Friday, 18 July 2014

Cyber Security at the NATO 2014 Summit

Titania delegate, Andy Williams attended the NATO Briefing to the Industry yesterday at the Farnborough International Airshow.

FIA 2014 is a great opportunity for a day out with the family. The acrobatic demonstrations from renowned aircrafts such as the Breitling Wing Walkers, Aerostars and the RAF Red Arrows, made for a memorable spectacle.

However, Farnborough is not only hosting a public airshow for aviation enthusiasts, but also one of the most recognised trade exhibitions for the aerospace and defence industries. In the run up to the NATO Summit taking place in Wales in September 2014, ADS and UKTI Defence and Security Organisation have jointly offered UK industry the opportunity to connect and engage with the Alliance’s two main agencies: NATO Communications and Information Agency (NCIA) and NATO Support Agency (NSPA).
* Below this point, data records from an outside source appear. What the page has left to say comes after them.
With r2SCAN-L, we obtain for NiPtSb2 (space group P-3m1) a D(E) averaged from about 0.2 eV below to about 0.2 eV above EF of 0.561 states/eV per atom and a Fermi-surface average of vF of 6.176 10⁵ m/s.
With optB86b-vdW, we obtain for ordered Ba2Zn0.5Cd0.5 (space group Cmmm) ((001) plane strained biaxially by -4.5%, remaining dimensions unchanged) a D(E) averaged from about 0.2 eV below to about 0.2 eV above EF of 1.059 states/eV per atom.
With r2SCAN+rVV10, we obtain for MoRu5 (space group P-62m) a D(E) averaged from about 0.2 eV below to about 0.2 eV above EF of 0.743 states/eV per atom.
Calculations on MnAu5 (space group P-62m) ([0001]–[1-100] shear strain: +4.5%) with DFT-r2SCAN yield a D(E) averaged from about 0.2 eV below to about 0.2 eV above EF of 0.333 states/eV per atom, a DOS spin polarization near EF of -19.18 %, a maximum spin magnetic moment on a single atom of 4.427 μB, an elastic strain energy of 2.742 meV per atom and a τ_shear of 1.160 GPa.
With TM, we obtain for NiAs-type ScTe (space group P63/mmc) (uniaxial [11-20] strain of -1.5%) a D(E) averaged from about 0.2 eV below to about 0.2 eV above EF of 0.798 states/eV per atom, a Fermi-surface average of vF of 3.234 10⁵ m/s and an applied uniaxial stress (σ > 0 for tension) of -0.951 GPa.
With DFT-PBEsol, we obtain for HfAg2Au (space group I4/mmm) (fixed TiAg2Au cell) a D(E) averaged from about 0.2 eV below to about 0.2 eV above EF of 0.502 states/eV per atom and a Fermi-surface average of vF of 4.626 10⁵ m/s.
With HSEsol, we obtain for Ga3NSb2 (space group I-4m2) a D(E) averaged from about 0.2 eV below to about 0.2 eV above EF of 0.143 states/eV per atom.
Calculations on TiNbMoSi6 (space group P2) with DFT-HSE06 yield a D(E) averaged from about 0.2 eV below to about 0.2 eV above EF of 0.256 states/eV per atom.
With DFT-r2SCAN, we obtain for Sc2PdAg (space group Fm-3m) a D(E) averaged from about 0.2 eV below to about 0.2 eV above EF of 0.709 states/eV per atom, a Fermi-surface average of vF of 5.352 10⁵ m/s, a shear modulus (VRH average) of 34.24 GPa, an E_Hill of 92.64 GPa, a second-order elastic constant C11 of 144.3 GPa and a second-order elastic constant C12 of 85.09 GPa.
Calculations on NbCuCo4 (space group F-43m) with LDA (VWN) yield a D(E) averaged from about 0.2 eV below to about 0.2 eV above EF of 1.462 states/eV per atom, a DOS spin polarization near EF of -54.72 % and a maximum spin magnetic moment on a single atom of 0.799 μB.
Calculations on ScHfAl4 (space group F-43m) with DFT (LDA) yield a D(E) averaged from about 0.2 eV below to about 0.2 eV above EF of 0.355 states/eV per atom.
Calculations on Rh3Cu2In (space group P4/mmm) with DFT-r2SCAN yield a D(E) averaged from about 0.2 eV below to about 0.2 eV above EF of 0.831 states/eV per atom, a DOS spin polarization near EF of -42.70 %, a maximum spin magnetic moment on a single atom of 0.898 μB, a direction-averaged Drude plasma frequency of 5.036 eV, an in-plane Drude plasma frequency of 5.160 eV and a c-axis Drude plasma frequency of 4.777 eV.
With DFT-r2SCAN, we obtain for MgHfPd2 (space group Fm-3m) ((111) plane strained biaxially by +3%, remaining dimensions unchanged) a D(E) averaged from about 0.2 eV below to about 0.2 eV above EF of 0.561 states/eV per atom, a Fermi-surface average of vF of 6.360 10⁵ m/s, an elastic strain energy of 27.58 meV per atom and an average in-plane stress (tensile positive) of 8.043 GPa.
With optB88-vdW, we obtain for Ag2Zn (space group I4/mmm) (biaxially strained by -1.2% in the (100) plane) a D(E) averaged from about 0.2 eV below to about 0.2 eV above EF of 0.283 states/eV per atom, a Fermi-surface average of vF of 11.64 10⁵ m/s and an average in-plane stress (tensile positive) of -0.963 GPa.
With DFT-r2SCAN, we obtain for BaAuIn3 (space group I4mm) a D(E) averaged from about 0.2 eV below to about 0.2 eV above EF of 0.377 states/eV per atom, a direction-averaged Drude plasma frequency of 5.229 eV, an in-plane Drude plasma frequency of 5.513 eV, a c-axis Drude plasma frequency of 4.610 eV, a direction-averaged resistivity scaling figure of merit (ρ0λ) of 15.98 10⁻¹⁶ Ω m² and an in-plane ρλ product of 14.06 10⁻¹⁶ Ω m².
With vdW-DF, we obtain for TiPtNiZn (space group I-4m2) a D(E) averaged from about 0.2 eV below to about 0.2 eV above EF of 0.625 states/eV per atom and a Fermi-surface average of vF of 1.958 10⁵ m/s.
With r2SCAN+rVV10, we obtain for fluorite-type CoSi2 (space group Fm-3m) a D(E) averaged from about 0.2 eV below to about 0.2 eV above EF of 0.323 states/eV per atom, a Fermi-surface average of vF of 7.879 10⁵ m/s, a direction-averaged Drude plasma frequency of 6.567 eV and a direction-averaged resistivity scaling figure of merit (ρ0λ) of 9.307 10⁻¹⁶ Ω m². As measured, it has a plasma energy of 5.8 eV (optical).
Calculations on Ti4AuInC2 (space group P-6m2) with DFT-PBEsol (remark: doubtful: the average over energy may be far from the value at the Fermi level itself, and can even change the other way) yield a D(E) averaged from about 0.2 eV below to about 0.2 eV above EF of 0.677 states/eV per atom.
With rev-vdW-DF2, we obtain for Ca2RhPt3 (space group R-3m) a D(E) averaged from about 0.2 eV below to about 0.2 eV above EF of 0.421 states/eV per atom.
Calculations on AgAl6 (space group C2/m) (fixed CuAl6 cell) with r2SCAN+SOC yield a D(E) averaged from about 0.2 eV below to about 0.2 eV above EF of 0.362 states/eV per atom.
Calculations on PdAlTe4 (space group C2/m) (-0.8% biaxial strain in the (001) plane) with DFT-r2SCAN yield a D(E) averaged from about 0.2 eV below to about 0.2 eV above EF of 0.429 states/eV per atom.
Calculations on HfPt2Ga (space group P63/mmc) ((11-20) plane strained biaxially by +1.5%, remaining dimensions unchanged) with DFT-HSE06 yield a D(E) averaged from about 0.2 eV below to about 0.2 eV above EF of 0.309 states/eV per atom, an elastic strain energy of 10.39 meV per atom and an average in-plane stress (tensile positive) of 6.264 GPa.
Calculations on B2 LuZn (space group Pm-3m) with DFT-r2SCAN yield a D(E) averaged from about 0.2 eV below to about 0.2 eV above EF of 0.653 states/eV per atom and a Fermi-surface average of vF of 5.246 10⁵ m/s.
Calculations on Ca6Al2N (space group C2/m) with WC yield a D(E) averaged from about 0.2 eV below to about 0.2 eV above EF of 1.102 states/eV per atom.
Calculations on In4BP4Sb (space group R3m) (P = 3 GPa) with DFT-HSE06 (remark: doubtful) yield a D(E) averaged from about 0.2 eV below to about 0.2 eV above EF of 0.067 states/eV per atom.
Calculations on Pd2Si3 (space group P63/mmc) with DFT-HSE06 yield a D(E) averaged from about 0.2 eV below to about 0.2 eV above EF of 0.223 states/eV per atom.
Calculations on VS2 (space group R-3m) (on the lattice of TaS2) with TM yield a D(E) averaged from about 0.2 eV below to about 0.2 eV above EF of 0.432 states/eV per atom, a Fermi-surface average of vF of 1.157 10⁵ m/s, a DOS spin polarization near EF of 96.09 % and a maximum spin magnetic moment on a single atom of 1.140 μB.
With BLYP+SOC, we obtain for ScHfIrCu (space group F-43m) a D(E) averaged from about 0.2 eV below to about 0.2 eV above EF of 0.746 states/eV per atom and a Fermi-surface average of vF of 3.474 10⁵ m/s.
With MS2, we obtain for Ti2AlSi (space group P4/mmm) a D(E) averaged from about 0.2 eV below to about 0.2 eV above EF of 0.588 states/eV per atom and a Fermi-surface average of vF of 5.061 10⁵ m/s.
Calculations on PtPdSi4 (space group P4/mmm) with DFT-PBEsol yield a D(E) averaged from about 0.2 eV below to about 0.2 eV above EF of 0.332 states/eV per atom.
With DFT (LDA), we obtain for Ru2Ge (space group P-62m) a D(E) averaged from about 0.2 eV below to about 0.2 eV above EF of 0.911 states/eV per atom.
With r2SCAN+rVV10, we obtain for TaRhPtCu (space group F-43m) a D(E) averaged from about 0.2 eV below to about 0.2 eV above EF of 0.691 states/eV per atom and a Fermi-surface average of vF of 3.950 10⁵ m/s.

The purpose of the briefing was to showcase the NATO market to the UK industry by bringing together the two agencies involved in budget spending and strategic operational activities, together with the UK defence and intelligence industry. The event is consistent with a previous declaration, by President Barack Obama, where he along with NATO’s Secretary General Fogh Rasmussem would identify the host country for the 2014 Summit, which will look at building up NATO’s ability to address cyber threats and “lock in” commitments by members. The “lock in” reference is a reminder of the message that US has sent before to NATO members, that cyber security is a shared responsibility.

Currently the agenda for the Summit revolves around: Afghanistan troop withdrawal; adapting the Alliance’s existence in the 2014 post era to respond to emerging threats - where cyber defence, intelligence cooperation and special op forces are discussed; budgetary concerns.

Previous meetings establishing the agenda have increasingly discussed cyber issues as an emerging challenge which should enter NATO’s defence strategy. So does this mean will see a grounded cyber security strategy at the 2014 Summit, in Wales? According to Chatham House, inside sources have been quoted saying to expect ‘more of the same’ – a focus on exercises, enhanced training, standard and greater work with partners.

The Alliance is confronting serious criticism from within. The first question on cyber issues has been about the defence of the organisation itself before taking over more ambitious projects. In response, the Alliance has hired Finmeccanica and Northrop Grumman to install cyber security equipment and Incident Response Capability programs across NATO headquarters, in 28 countries. In addition, the organisation also set up two Rapid Reaction Teams to protect its networks against cyber attacks.

Another discussion concerns whether the Alliance should leave cyber security policies to the EU. An enhanced long-term dialogue is needed in order to avoid duplicating efforts with the European Union and this seems to be a recognised concern for NATO leaders this September.

Finally, the most pressing question of all is who foots the cyber security bill and from that perspective, the members appear to be fairly reluctant to an offensive cyber strategy, which would put further strain on the already undercut budget. But as indicated in this research paper published by the NATO Defence College, Rome, ultimately there is pressure for the Alliance to justify its presence in the post 2014 era. Perhaps the answer lies in different prioritization over what constitutes a threat in 2014, with new budgets reflecting it appropriately. The Farnborough ‘Briefing to the Industry’, involving the relevant bodies of NATO and emphasizing strategic capacity and budget allocation, indicates the Alliance is already taking steps in the right direction.